The Weinstein Company has recently scaled back its theatrical wing. In 2015 it announced it would release around half its usual 18 movies a year and would acquire fewer titles at film festivals. Following disappointing returns for Burnt, starring Bradley Cooper, the Weinstein Company laid off roughly 50 staff members.
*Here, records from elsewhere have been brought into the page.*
Crystal record: Mg4ZrTiO8 (P-1)

Mg4ZrTiO8 was modelled from Mg2ZrO4 (C2/m) by replacing 50% of the Zr by Ti in an ordered pattern.

How was it computed?
The geometry is from r2SCAN (VASP, 520 eV cutoff) under symmetry constraints. Single-point runs followed with the hybrid HSE06 (VASP). Values from PBEsol (GPAW) follow a separate relaxation.

Computing times, on virtual CPUs of a shared Intel Xeon server
Method | k-points | One run
r2SCAN (VASP) | 5×5×5 | not given
r2SCAN (GPAW) | 5×5×5 | 13 min on 8 CPUs
PBEsol (GPAW) | 5×5×5 | 3.9 min on 8 CPUs
TM (VASP) | 5×5×5 | not given
mBJ (VASP) | 5×5×5 | not given
HSE06 (VASP) | 3×3×3 | not given
One run is the wall time to compute the 14-atom cell from scratch, at fixed geometry with those k-points, plus any analysis of its bands, orbitals and charges, which differs between methods.

Where are the atoms?
Triclinic, P-1 (No. 2), with a = 5.699 Å, b = 6.005 Å, c = 6.011 Å, α = 65.3°, β = 85.0°, γ = 66.9°
O 2i (0.681, 0.235, 0.069), 2i (0.332, 0.258, 0.418), 2i (0.102, 0.315, 0.888), 2i (0.098, 0.840, 0.367)
Mg 2i (0.293, 0.414, 0.059), 2i (0.714, 0.081, 0.435)
Ti 1a (0, 0, 0)
Zr 1g (0, 1/2, 1/2)

Mg has 5 O at 1.95 to 2.30 Å; Zr has 6 O at 2.05 to 2.14 Å; Ti has 6 O at 1.95 to 2.03 Å.

What does the calculation predict?
Band gap (eV): r2SCAN gives 3.42, HSE06 gives 4.69, PBEsol gives 2.99
Formation energy (eV/atom): r2SCAN gives −3.173, PBEsol gives −2.904
Volume per atom (Å³): r2SCAN gives 12.23, PBEsol gives 12.24
Harmonic-mean hole mass (m_e): r2SCAN gives 0.97, PBEsol gives 0.89

In r2SCAN the gap is direct in this ordered cell; the valence edge is mainly O p; the conduction edge is mainly Ti d.

What is known of its stability?
At 0 K, the machine-learned potential MACE-MPA-0 finds it unstable, with imaginary vibration at the zone centre (down to 128i cm⁻¹). Its r2SCAN energy of mixing from Mg2ZrO4 and Mg2TiO4 in the C2/m structure is +9 meV/atom.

HfZrTa2Se8 (C2/m)

The starting structure is that of HfSe2 (P-3m1), with 1/2 of the Hf replaced by Ta and 1/4 of the Hf replaced by Zr in one ordered arrangement.

We optimised the atoms and lattice with plane-wave r2SCAN+D3(BJ) in our DFT code, keeping the symmetry. For comparison we relaxed it with rVV10 (our DFT code).

Computing times, on virtual CPUs of a shared Intel Xeon server
Method | k-points | One run
r2SCAN+D3(BJ) (our DFT code) | 9×9×9 | 1.8 min on 12 CPUs
r2SCAN+D3(BJ) (VASP) | 9×9×9 | not given
rVV10 (our DFT code) | 9×9×9 | 4.2 min on 8 CPUs
r2SCAN (our DFT code) | 9×9×9 | 2.8 min on 4 CPUs
One run is the wall time to compute the 12-atom cell from scratch, at fixed geometry with those k-points, plus any analysis of its bands, orbitals and charges, which differs between methods.

The density of states is a broadened average over interpolated bands, and can be 20% or more from the value at the Fermi level itself. The k-mesh alone can make changes of about 3% in the density of states, so its trend here is hardly resolved.

The crystal is monoclinic, C2/m (No. 12), with a = 13.963 Å, b = 3.607 Å, c = 12.570 Å, β = 116.9°. Its sites are Se 4i (0.1258, 0, 0.7340), 4i (0.1304, 0, 0.2359), 4i (0.3724, 0, 0.5231), 4i (0.3686, 0, 0.0222); Zr 2a (0, 0, 0); Hf 2c (0, 0, 1/2); Ta 4i (0.5007, 0, 0.2453).

Method | Formation energy (eV/atom) | Volume per atom (Å³) | Density of states within 0.4 eV of E_F (states/eV per atom)
r2SCAN+D3(BJ) | −1.210 | 23.51 | 0.36
rVV10 | −0.987 | 24.20 | 0.40

It has no band gap in r2SCAN+D3(BJ), and the states at the Fermi level are mainly Ta d and Se p.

It was also said to be dismayed by the lack of awards for hopefuls such as Carol, Southpaw and Macbeth.
But the coffers of the company were boosted by healthy returns last year for Paddington and The Hateful Eight (despite screening issues in the UK and US); hopes are high this summer for their long-delayed adaptation of Tulip Fever, the McDonald’s biopic The Founder and the Dev Patel/Nicole Kidman drama Lion.
At this year’s Cannes, the customary lavish showreel party hosted by the company did not occur, but Harvey Weinstein was in town announcing plans to make a small-screen version of Charles Dickens’s A Tale of Two Cities, a flagship production marking TWC’s further inroads into TV.
Open Road plans to release Playmobil on 18 January 2019. The film will be directed by Lino DiSalvo, who worked on Disney’s Frozen, Bolt and Tangled. It marks the big-screen debut for the small, German plastic figurines and one of the highest-profile in a raft of film vehicles for toys that were greenlit in the wake of the enormous success of The Lego Movie.
On 6 June, the co-director of that film cautioned against it being used as a template for guaranteed success.
The wrong lesson to take from the LEGO Movie: “We should make a movie out of any random-ass popular product” 1/
— Chris Miller (@chrizmillr) June 6, 2016
LEGO is a unique brand- a creative tool which 1000s of people were already using as a medium to tell stories in stop-motion. 2/
— Chris Miller (@chrizmillr) June 6, 2016
The Guardian has asked the Weinstein Company to comment.